Review Summary: & yet & yet & yet
D’ya have those bands whose goodness is worth more to you than most acts’ greatness, whose patchwork discographies never cease to endear themselves for reasons both pleasing and perplexing, whom you love for all their flaws, and whose homemade 50-track-plus FavSong playlists are absolutely
constantly in and out of your rotation? If not… well, it’s bizarre to see you pop up in this feral pocket of music nerddom for one thing, but-
uh(!)
if not, Spangle Call Lilli Line (do not parse) are a prime candidate for that vacancy! A Tokyo-based three-piece whose appeal and versatility boast uncommon breadth, their music is comforting and infallibly wholesome, and their career (now in decade #3) has taken indie, dream pop, post-rock, downtempo, slowcore and all the other ones in just about every direction they were ever supposed to go, and then some. The fruits of this range from sublime (
PURPLE,
Nanae), to steady (
Forest at the Head of a River) to shaky cocktails of one-part genius, four-parts frustration (
ISOLATION,
Dreams Never End); any inconsistency from release to release is outweighted by a remarkably constant assurance that just about anything under their name will have at least
something worth the price tag stowed away within it.
2021’s
Remember was a slight blip in this regard, positing the first SCLL record with precisely zero points of remarkability (albeit with no instances of outright catshit), but their latest album
Ampersand dishes out timely course correction, offering a tightly produced set of tracks that land as their strongest in several years. Stylistically, it continues in the vein of the sleek, lounge-ready dream pop that has guided SCLL’s sound since 2015’s
Ghost is Dead; its songwriting is a little more cursive and its arrangements busier, but it brings to mind the same cleansing breezes for the twilight hours. The band navigate these currents with the benefit of obvious experience and refinement: Kana Otsubo still has one of the most graceful voices in indie and her performance here is as exceptional as ever, while her multi-instrumentalist bandmates Ken Fujieda and Kiyoaki Sasahara go above and beyond when it comes to accenting her with a range of spiralling synth leads, richly textured guitars, and soothing e-piano chords. Opener “ira” is impeccably tasteful with its wash of svelte chords and vocal lines that would be the envy of any R&B studio, while “chroma” somehow extracts a calming impulse from more abrasive percussion tones. The record’s middle third flags somewhat flags when it comes to distinctive hooks, but there is little doubt throughout the record that we are in the hands of a veteran act still full of fresh ways to conjure an atmosphere they have long since mastered.

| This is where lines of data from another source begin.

Estimates, from a fitted model

For each compound: ML-estimated band gap [electronvolts]; ML-estimated bulk modulus B [GPa]; ML-estimated volume per atom V₀ [Å³ per atom]
SbSBr₀.₈I₀.₂: 2.0 21.7 27.2
(PF₄)₂SnCl₆ (Fm-3m): 4.8 8.6 21.5
In0.99Ga0.01N: 0.9 130 15.28
Gd₁.₆₁In₀.₃₉O₃: 4.7 142 14.90
SrV₂SeO₈: 2.4 55 13.94
MgCd₂Ba₂Te₅: 1.9 33.5 33.8
CuGa₀.₄₆In₀.₅₄Te₂: 1.1 46.3 28.2
ZrHgS3: 1.8 45.4 22.8
LiCe₂Ag₃Te₅: 0.9 40.9 28.3
KLi4AsTe4: 1.4 18.7 27.6
CsSm₀.₉₈Gd₀.₀₂ZnTe₃: 1.8 20.2 36.4
Ga₀.₀₆Al₀.₉₄P: 2.5 88 20.4
Y₁.₉In₀.₁O₃: 5.7 149 14.71
K₃Bi₀.₈₉Ru₁.₁₁Br₉ (P-3m1): 1.5 14.0 32.6
CaYAgTe₃: 1.5 40.5 29.4
SrNaB9O15: 6.0 55 11.00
CaZrAs [P4/nmm] | ML-DFT-r2SCAN | formation energy: -1.08 eV/atom
Ti2In [Cmcm, No. 63] | ML-DFT-r2SCAN | formation energy: -0.20 eV/atom
SrYCuTe2Se [P3, No. 143] | ML-r²SCAN+rVV10 | formation energy: -1.53 eV/atom
YCdO3 [P21/m] | ML-r²SCAN+U | formation energy: -2.39 eV/atom
BaIn(BF4)F2 [P-1, No. 2] | ML-PBE0 | formation energy: -3.15 eV/atom
Au2CdGeTe4 [C2, No. 5] | ML-optB86b-vdW | formation energy: -0.05 eV/atom
BaZn2O3 [Imm2] | ML-r²SCAN+rVV10 | formation energy: -2.07 eV/atom
NaPtIn2 [Fm-3m] | ML-r²SCAN+rVV10 | formation energy: -0.42 eV/atom
Ti2CrNi9 [P4/mmm, No. 123] | ML-DFT-r2SCAN | formation energy: -0.27 eV/atom
Be3Al13N15 [R3m, No. 160] | ML-DFT-r2SCAN | formation energy: -1.51 eV/atom
SrCrKAs2 [R-3m, No. 166] | ML-r²SCAN+rVV10 | formation energy: -0.74 eV/atom
La3Sc5Bi2PdRu7 [P2_1/m, No. 11] | ML-DFT-r2SCAN | formation energy: -0.57 eV/atom
RbNd2AgO4 [Cmcm, No. 63] | ML-r²SCAN+rVV10 | formation energy: -2.62 eV/atom
AgZn(SO4)2 [C2/m] | ML-DFT-r2SCAN | formation energy: -1.28 eV/atom
Ca2O3 [R-3c, No. 167] | ML-r²SCANh | formation energy: -2.61 eV/atom
Ti4Ni2Ag2IrPt [I-4m2, No. 119] | ML-DFT-r2SCAN | formation energy: -0.46 eV/atom
La10Ga2Cu3Au15 [R-3m] | ML-DFT-r2SCAN | formation energy: -0.77 eV/atom
Ca2LaAu6Zn9 [P6/mmm, No. 191] | ML-DFT-r2SCAN | formation energy: -0.49 eV/atom
ReOs2Ir [Cmcm, No. 63] | ML-DFT-r2SCAN | formation energy: -0.17 eV/atom
La2Al9Sn3Ir2 [Pm-3m, No. 221] | ML-DFT-r2SCAN | formation energy: -0.57 eV/atom
LiAgCO3 [Ibca, No. 73] | ML-DFT-HSE06 | formation energy: -1.33 eV/atom
WPd4 [I4/m] | ML-DFT-r2SCAN | formation energy: -0.03 eV/atom
Ag3BiO6 [P21/c] | ML-DFT-r2SCAN | formation energy: -0.40 eV/atom
Ca4(O2)F6 [C2/m, No. 12] | ML-r²SCAN+rVV10 | formation energy: -3.69 eV/atom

Output of a DFT surrogate for materials that may not exist:

## W alloyed with Mn (T = 600 K)
ML-r2SCAN meta-GGA results
free energy of segregation to grain boundaries: -0.7 eV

ZrPdAs in Pnma, #62 / ML-HSE06 hybrid DFT / estimated band-gap energy: 0.00 eV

At the ML-r²SCAN and r²SCAN+rVV10 level, As12Cd6Sn5 [I-43m, cubic] shows an ε(0) of 17.4. At the ML-DFT (r2SCAN) level, ErMnNi4 [F-43m, cubic] shows an unscreened plasma frequency of 3.63 eV. According to ML-r²SCAN+rVV10 with HSE06 band edges, the Cc Cu2SiSe3(010)/Pm-3m LaAlO3(110) interface has a VBO (Cu2SiSe3 relative to LaAlO3) of 3.53 eV. According to ML-DFT (r2SCAN), BaF8Y2 [I-42m, tetragonal] has an ε(0) of 9.5.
# Approximate values from a learned model (not calculations)

[ML-r2SCAN] LiBe4P3 (Cmcm), (011) surface: surface energy γ = 0.53 J m⁻²
[an ML model of the study of adsorption in HSE06+D4 (starting from r²SCAN's structures)] Zr₂NbCo₂NiB₃(0001) (P31m): energy of adsorption of CO from the D4-corrected HSE06 hybrid functional = -2.81 eV
[ML-r²SCAN+rVV10] Ag₃TaTe₂S₂ (Cmm2), at a temperature of 300 K: monoisotopic lattice thermal conductivity = 1.82 W m⁻¹ K⁻¹
[ML-HSE06] C₂₂H₃₀O₄S₂Si₂ (P-1): predicted energy band gap = 3.64 eV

crystal  space group  system  functional  remark  result
Bi3Ca5F  I4/mcm  Ca self-interstitial (Ca_i), at the defect's most favorable μ limit  ML-r2SCAN+rVV10 with HSE06 band edges  further charges may be stable  formation energy with Fermi level in mid gap 2.8 eV
CaSn3Sr  Cmcm  -  ML-r2SCAN meta-GGA  -  plasma frequency 3.1 eV
Zr3V3Cr12Fe  P-6m2  -  ML-r2SCAN meta-GGA  -  shear modulus 70 GPa
Na3S15Sc7Zr3  Cm  (023)-oriented surface  ML-r2SCAN meta-GGA  -  surface energy 0.6 J/m2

# Learned estimates of DFT results for known or invented materials

Calculations on the (10-17) surface of Bi2Cu4Te3Se2 in R-3m with ML-DFT-r2SCAN yield an E_vac − E_F of 4.66 eV.
With ML-r2SCAN+rVV10, we obtain for the (20-1) monoclinic Ga2RhTe6 surface in C2/m an E_vac − E_F of 5.07 eV.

Q: What does ML-HSE06 with spin–orbit coupling give for In0.9375Ga0.0625P0.4375Sb0.5625/Ga0.0625In0.9375As, strained to AlSb (001) (remark: this method failed a lab check)?
A: The electron barrier from the first layer into the second is -0.50 eV.

Task: estimate the ML-r2SCAN+rVV10 with HSE06 band edges result for MgF2 (110) [P4_2/mnm] contacted by MoSi2 (101) [I4/mmm] (remark: this method failed a lab check).
Answer: electron barrier 2.92 eV

Q: What does ML-DFT-r2SCAN give for Ru and Pd on each other's sites in Y3RuPd3 (space group C2/m) (charge: 0)?
A: The energy to exchange two nearby atoms is 0.29 eV.

Task: estimate the ML-r2SCAN+U, with HSE06's ε∞ result for Be4Zn2Sn3O12 (space group #227).
Answer: static permittivity 9.8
Task: estimate the ML-HSE06 with spin-orbit coupling where it matters, over all directions result for tetragonal Li2GeVO5 (P4/nmm) (carriers: electrons).
Answer: average electron effective mass 5.0 m₀

Task: estimate the ML-r²SCAN+rVV10 with HSE06 band edges result for monolayer ZrNCl on RhTe2 (remark: this method failed a lab check).
Answer: φBn 0.50 eV

Q: What does ML-DFT (PBEsol) give for monoclinic ThZrSb (P2_1/m)?
A: The bulk modulus B0 is 94 GPa.

Task: estimate the ML-DFT (r2SCAN) result for triclinic Rb3AgO3 (P-1).
Answer: bulk modulus B0 31.9 GPa

Q: What does ML-DFT (r2SCAN) give for triclinic Y10GeAs2Se9 (P1)?
A: The bulk modulus B0 is 72 GPa.

Task: estimate the ML-r²SCAN+rVV10 result for ML MoS2/ZrTe2.
Answer: rigid work of separation 0.26 J/m²

Q: What does ML-DFT (r2SCAN) give for monoclinic BiTa7V7TcO40 (Cm)?
A: The hole effective mass mh* is 5.9 m₀.

Task: estimate the ML-r²SCAN+rVV10 result for a film of CoPt (100) [P4/mmm] on Cu2O (110) [Pn-3m], lattice match 2 (remark: this method failed a lab check).
Answer: ideal work of separation (W_sep) 2.62 J/m²

Task: estimate the ML-DFT (r2SCAN) result for Sr2Pt3HfZn4 (P-4m2).
Answer: modulus of rigidity 23.7 GPa

Task: estimate the ML-r²SCAN+rVV10 result for an isolated Si impurity in rhombohedral elemental bismuth (Bi) (R-3m).
Answer: enthalpy of solution from the pure element 1.23 eV

Q: What does ML-BEEF-vdW, on RPBE's structures give for tetragonal LaZn2Al6 (101) (P4/mmm)?
A: The ΔE_ads of O* (DFT, BEEF-vdW) is -1.80 eV.

Q: What does ML-hybrid DFT (HSE06) give for triclinic SnGe3H2O4 (P-1)?
A: The estimated E_gap is 2.50 eV.

Q: What does ML-r²SCAN+rVV10 give for trigonal Rb2LiIrCl6 (P-3m1)?
A: The estimated E_gap is 2.28 eV.

Task: estimate the ML-optB86b-vdW result for GeP (C2/m).
Answer: estimated E_gap 0.38 eV

Task: estimate the ML-DFT (r2SCAN) result for rhombohedral Be3Si2Bi6O16 (R-3) (evaluated at temperature T = 300 K).
Answer: lattice thermal conductivity without isotope scattering 1.26 W/mK

Task: estimate the ML-r²SCAN+rVV10 result for hexagonal FeIn2SiSe6 (P6_3/mcm).
Answer: average electron effective mass 2.16 m₀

Learned estimates of DFT results for materials that may not exist:

Within ML-HSE06, C15H14N2O2 [#7] is found to have a predicted energy gap of 3.5 eV.

the Sc0.9Tm0.1O1.5/1L-MoSe2 interface was studied in ML-r²SCAN with hybrid band edges (remark: a learned potential made the glass; this method failed a lab check; 4f levels left out), where its conduction band offset (Sc0.9Tm0.1O1.5 relative to MoSe2) equals 2.5 eV.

{"compound": "monoclinic Ni1 Se6 Sn1 Y2", "space_group": "No. 12", "method": "ML-r²SCAN", "ΔHf [eV/atom]": -1.22}
{"compound": "tetragonal Br2 Se2 Sr3", "space_group": "No. 114", "method": "ML-r2SCAN+rVV10", "ΔHf [eV/atom]": -2.34}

# Estimates from a network trained on simulations for real and hypothetical materials (not simulated directly)

Q: What does ML-r2SCAN meta-GGA give for trigonal AsB2FO4 (P32, trigonal) (at a temperature of 300 K)?
A: The median lifetime (heat carriers) is 8 ps.

Q: What does ML-r2SCAN+U give for tetragonal CeGdI2O2 (P4mm, tetragonal)?
A: The highest phonon frequency is 544 cm-1.

Task: estimate the ML-HSE06 hybrid DFT result for monoclinic AgIn2SbTe2 (Cm, monoclinic).
Answer: estimated least direct gap 0.5 eV

Q: What does ML-r2SCAN shifted to the HSE06 gap give for monoclinic Cs3H11Ho2O14S6 (P21/c, monoclinic)?
A: The onset of direct absorption at 1 per μm is 5.7 eV.

Task: estimate the ML-r2SCAN meta-GGA result for Sr2CuRhPd6 (I4/m).
Answer: cohesive energy 4.1 eV/atom

Q: What does ML-r2SCAN meta-GGA give for tetragonal CEuNi (P42/mmc, tetragonal)?
A: The magnetisation is 1.18 T.

Q: What does ML-r2SCAN meta-GGA give for orthorhombic Bi2GaLiS5 (Cmc21, orthorhombic)?
A: The electron polaron binding is 41 meV.

Q: What does ML-HSE06+D3 give for tetragonal AlCdInTe4 (I-4, tetragonal)?
A: The magnetic moment is 0.00 μB/atom.

Q: What does ML-r2SCAN meta-GGA give for orthorhombic CrV6W (Cmmm, orthorhombic)?
A: The reflectance (633 nm) is 56 %.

The record’s scope, however, is more economical than either necessity or wisdom dictate: its 32-minute runtime is a portent of
almost no-nonsense (we shall ignore “am”’s grating enactment of alarm-jingle–as–interlude), but the songwriting sells itself needlessly short. These tracks live and die on the strength of their chord progressions and production choices, both of which are conveniently strong, but are rarely afforded the slightest space to do more than lay down their take on the palette and scram. The two occasions where the record does allow itself to bloom - the respective codas of “suddenly” and “reillin” - are instant highlights, full of the bittersweet spaciousness that underpins so much of this band’s best work. It’s odd to hear a band twelve albums into their discography display such aversion towards overstaying their welcome - for all the delight to be had in this latest installment of bingeworthy comfort music,
Ampersand makes its potential to have been more than another foot-in-the-door record recurrently clear.